Saturday afternoon arrived. It was raining and there was an England rugby match on the telly. I sat, smiling beatifically at those few customers who passed. It was over half an hour before any customer actually spoke to me. At the end of the afternoon, I asked the manager what her expectations had been. She was kind but clearly a little disappointed. She said the public were fickle, such occasions could be very variable, and one might sell as many as fifty or as few as a dozen. We both politely avoided mentioning the fact that I had only sold seven. I enjoyed the experience but it was a humbling one. Divide seven book royalties by the two and a half hours I spent there and the hourly rate is humiliating. Yet I would not have missed it for the world. It was seven books I would not otherwise have sold and the thrill you get the first time someone comes up to you, someone you don't know but who has nevertheless forked out their hard earned money for your book and now wants you to sign it, that is undescribable.

I think I am slowly coming down to earth and my targets are more realistic. I would like to make enough money in royalties to cover the cost of the hundred author copies I optimistically ordered, nearly half of which remain unsold. I don't think that's far away. I have already recovered the cost of the illustrations I commissioned before I secured my publishing deal. Beyond that, I would like to earn enough to finance the up front self-publication costs of a collection of comic verse that no one, not even my current publisher, seems remotely interested in but which I think I could sell in modest numbers off the back of my school and library visits.

I would like to become interesting enough, or well enough known, for the local radio to show some interest. Local publicity is going well with gigs lined up in local schools and libraries but it would be nice to break out of the local area a bit. The Oxford Alice shop has apparently ordered twenty copies, which is a start.
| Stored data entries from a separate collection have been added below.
First-principles data

| crystal | symmetry | system | functional | remark | result |
|---|---|---|---|---|---|
| NF3 adsorption on Ge(100)-2×1 with a single Cl on each atom of every dimer | - | coverage 0.78 per nm², intact | r2SCAN+rVV10 | at best metastable, as a reacted form is lower in r2SCAN+rVV10 | Bader charge on the adsorbate (net, positive for electron loss) -0.02 e; vacuum energy level shift on adsorption 0.07 eV |
| gas-phase reaction GaMeCl2 → GaMeCl + Cl | - | - | a collision-limit estimate on CCSD(T)//PBE0-D3(BJ) | not checked against measurements | log10 k_∞ (s⁻¹), upper bound, 200 °C -30.2; log10 k_∞ (s⁻¹), upper bound, 300 °C -22.0; log10 k_∞ (s⁻¹), upper bound, 400 °C -16.2 |
| amorphous InGaZnO4 generated with a cooling rate of 270 K/ps | - | O atom (neighbours Ga at 1.85 Å (which has 4 O), Ga at 1.85 Å (4 O), In at 2.26 Å (5 O); 2.37 Å from the defect) at an O vacancy (charge +2; the missing O was bonded to 2 Ga and 1 Zn; nearest metals Ga at 2.1 Å, Ga at 2.7 Å, Zn at 2.7 Å, Ga at 3.4 Å and Zn at 3.9 Å) | r2SCAN meta-GGA | such values missed their lab check; a learned potential made the glass | ¹⁷O NMR quadrupolar coupling parameter C_Q 5.72 MHz; asymmetry η_Q of the quadrupole coupling tensor 0.42 |
| iridium | Fm-3m | random substitution of iridium by silicon, 12.0 per 100 lattice sites | r2SCAN on PBEsol geometries | - | DOS at E_F 0.77 states/(eV atom) |
| gaseous CoCl2(NCMe) | - | name: (acetonitrile)dichlorocobalt | binary-encounter-Bethe (BEB) theory on Hartree-Fock orbitals with an ωB97M-V threshold | not checked against measurements; Hartree-Fock's electronic state may differ from DFT's | electron collisional ionisation rate coefficient in a Maxwellian plasma with kT_e = 2 eV 3.4e-16 m³/s; electron collisional ionisation rate coefficient in a Maxwellian plasma with kT_e = 3 eV 2.9e-15 m³/s; electron collisional ionisation rate coefficient in a Maxwellian plasma with kT_e = 5 eV 1.9e-14 m³/s; electron collisional ionisation rate coefficient in a Maxwellian plasma with kT_e = 10 eV 1e-13 m³/s |
| aqueous cleavage of the Al-O bond of Al(OH)2(H2O)-OAl(OH)2(H2O) (a cluster model of Al2O3) by oxalic acid | - | 3 further explicit waters, etchant at 1 mol/L, a path on which the metal first binds the new group | PBE0-D3(BJ)/SMD//B3LYP-D4 | this method missed its lab check; the change with temperature is unreliable; the metal has fewer neighbors than in many solids, so may react far more easily than its film; the metal may hold too few waters; ωB97M-V's barriers on metals are below measured ones; forms with a further bridge, which can be much lower, were left out | log10(k_Eyring/s⁻¹) per bond at 80 °C with 1 mol/L etchant 1.8 |
| O vacancy near the interface of SiO2 on the polar faces of GaN | - | 0.7 Å into the amorphous SiO2 from interface 1, the Ga face, (0001), of GaN against SiO2, at a site bonded to 2 Ga + 1 Si, Fermi level at the VBM of GaN, against O2 molecules | r2SCAN meta-GGA | one site in one model; includes a wider rearrangement of the stack; not checked against measurements | E_f (q = -2) 10.74 eV |
| monoclinic (P21/c) ZrO2 with Be on 6.25% of the cation sites and compensating vacancies on 3.12% of the O sites | - | stress-free, one quasi-random Zr30Be2O62 cell | DFT (PBEsol) | - | orientationally averaged static dielectric constant, clamped cell 19.1; smallest principal static relative permittivity, strain-clamped 16.3; middle eigenvalue of the static dielectric tensor at fixed strain 19.7; highest principal component of the static clamped-strain permittivity 21.2 |
| clean (110) surface of tungsten | - | reaction Hf(NMe2)4 → C8H23HfN4* + H* (by C-H scission; Hf(NMe2)4 = tetrakis(dimethylamido)hafnium) at a full inhibitor layer of benzotriazole (bound by benzotriazole → C6H5N3*; 2.0 per nm²), 1.48 nm² cell, gas at 10 Pa | transition-state theory on r2SCAN+rVV10 | not checked against measurements; assumes that the H is carried off; with estimated vibrations | log10(r_net / s⁻¹) per site at 150 °C, competing reactions neglected -2.1; log10(r_net / s⁻¹) per site at 250 °C, competing reactions neglected -3.0; log10(r_net / s⁻¹) per site at 350 °C, competing reactions neglected -3.6 |
| the gas-phase oxidative addition Rh(CH2CHCH2)(CO)2 + HCl → RhH(CH2CHCH2)Cl(CO)2 | - | - | transition-state theory with Eckart tunneling on PW6B95-D3(BJ)//ωB97X-D3(BJ) | the same calculation in ωB97M-V missed its lab check on rates; may be far slower at low pressure | log10 of the high-pressure-limit rate constant (cm³ molecule⁻¹ s⁻¹) at 100 °C -22.1; log10 of the high-pressure-limit rate constant (cm³ molecule⁻¹ s⁻¹) at 200 °C -20.2; log10 of the high-pressure-limit rate constant (cm³ molecule⁻¹ s⁻¹) at 300 °C -19.0; log10 of the high-pressure-limit rate constant (cm³ molecule⁻¹ s⁻¹) at 400 °C -18.1 |
| wurtzite ZnO(0001) hydroxylated with 5.6 bridging OH per nm², after substitution of 1.8 OH per nm² by Br | - | reaction OH(surface) + HBr(g) → Br(surface) + H2O(g), 1.08 nm² cell | r2SCAN+rVV10 | not checked against measurements; a rebuilt layer, which a real surface needn't reach; the polar slab has an unscreened field | average reaction energy from zero to this coverage -1.38 eV; coverage-averaged reaction energy, 0.9 nm⁻² → this coverage -1.32 eV |
| amorphous Al2O3 with 7.2 OH/nm² | - | reaction C4H7O2* + H* → C3H8 + CO2* at a full inhibitor layer of butanoic acid (bound by nPrCOOH + OH* → C4H7O2* + H2O; 4.5 per nm²), 1.11 nm² cell | optB88-vdW//r2SCAN+rVV10 | r2SCAN+rVV10 missed its lab check on layers' densities and losses; a product that is written as adsorbed lies loose; one patch of a glass that a learned potential made; other bonds change too; the slab has a lower form | ΔE_rxn (adsorbed products) 0.43 eV; energy of reaction to the separated products 0.79 eV; desorption energy of the gaseous by-product 0.36 eV |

I guess the next target is for sales to get into four figures, but that is going to be a struggle. There is still a small voice inside that keeps telling me that one day, just maybe, I will hit the big time - attract queues at book signings, creep into the lower echelons of the best sellers list, get talked about in literary circles. But then there's another, slightly louder, voice inside that keeps saying "how naive can you get?"

1 comment:

Phil Pinel said...

'Twas good to see you over the weekend. I hope the small voice is insistent enough to keep you going a while longer.